Factoring in Financial Aid: How to Save for College with Financial Aid in Mind

Written by Financial Advisor Katie Bensel | Updated July 19, 2022

A vital part of the college planning process is applying for federal and/or institutional financial aid. While not all families qualify for federal financial aid, it is highly recommended that every family submit a FAFSA form and, if requested by the individual institution, a CSS Profile. While these forms are utilized primarily to assess your family’s ability to finance higher education, they are also integral in qualifying your student for a wide range of scholarships and grants outside of solely need-based assistance.

When planning for college with financial aid in mind, it is important to understand the difference between income and assets and how they are treated in the eyes of financial aid.

Income is assessed on a prior-prior year timeline. That means if your student is scheduled to begin college in the Fall of 2022, the income year that is considered is that of 2020.

Assets are assessed at the point of submitting the FAFSA and/or CSS Profile Forms. That means, when you submit the FAFSA form, the assets that the federal government will be assessing are any assets as of that form submission date.

Not all income and assets are assessed and not all income and assets are viewed equally. This is especially true when comparing the weight of a parent’s income and assets to the student’s income and assets. Assessment rates and what is or is not assessed vary between federal and institutional financial aid.

Federal Institutional
Parent Income
taxed and untaxed
22% - 47% 22% - 46%
Student Income
taxed and untaxed
50% after allowances Parent's Assessment Rate (46%)
Parent Assets Up to 5.64% Up to 5%
Student Assets 20% 25%

Table data applies to the 2022-2023 academic year.

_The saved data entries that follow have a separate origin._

C at the Σ27 (115)[1-10] symmetric tilt grain boundary in fcc Cu, one solute atom per 1.00 nm² | DFT-PBEsol (remark: only its sign in r2SCAN was checked against measurements; the fracture surfaces are metastable) | Rice-Wang embrittlement energy per solute atom, signed negative for embrittlers and positive for cohesion enhancers, solute at its lowest-energy site on either fracture surface: -0.47 eV
phosphorus at the (11-22)[1-100] symmetric tilt grain boundary in hcp ruthenium, area per solute atom of 0.95 nm² | DFT-r2SCAN (remark: only its sign was checked against measurements; the host has moments that may be an artifact) | Rice-Wang change in cleavage work per impurity atom (negative when embrittling), impurity left in place on cleavage: -2.24 eV | change in the Griffith work of interfacial separation due to the solute (solute left at the site where cleavage finds it): -0.38 J/m2
N at the symmetric Σ7 [-111] tilt grain boundary on the (321) plane in bcc Mo, area per solute atom of 0.93 nm² | DFT-PBEsol (remark: only its sign in r2SCAN was checked against measurements) | Rice-Wang embrittlement energy per solute atom, signed negative for embrittlers and positive for cohesion enhancers, solute at its lowest-energy site on either fracture surface: -0.48 eV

DFT results

| Formula | Symmetry | Case | Method | Change in total supercell magnetisation on introducing a vacancy [μB] |
|---|---|---|---|---|
| PbTiO<sub>4</sub> | #85 | neutral vacant titanium site | r2SCAN+rVV10 | 2 |
| IrS4 | C2/m | neutral Ir vacancy | r²SCAN | 1 |
| GaSiSe | R-3m | neutral Se vacancy | r2SCAN+D4 | 0.00 |
| Ta<sub>3</sub>AlC<sub>2</sub> MAX phase | - | neutral vacant carbon site | r²SCAN | 0.00 |
| LuAgSe<sub>2</sub> | #19 | neutral vacant selenium site | r2SCAN+rVV10 | 0.00 |
| Zr6PtSn | Pm-3 | neutral Zr vacancy | r²SCAN | 1.06 |
| stannite-type Cu<sub>2</sub>HgGeTe<sub>4</sub> | - | neutral vacant germanium site | r2SCAN+rVV10 | 0.00 |
| In<sub>4</sub>AsTe<sub>3</sub> | #139 | neutral vacant indium site | r2SCAN+rVV10 | 0.00 |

According to the federal rates above, if a student has a bank account (asset) with $20,000 in it, that student would be expected to utilize 20% of that account ($4,000) for college expenses. However, if that same $20,000 bank account (asset) were in the parent’s name, the parent would be expected to utilize up to 5.64% of those funds ($1,128) for college expenses. While this is one of many factors within the federal and institutional financial aid assessments, it emphasizes the importance of holding assets in the name of the parent rather than the student when possible in order to maximize the amount of financial aid you and your student qualify for.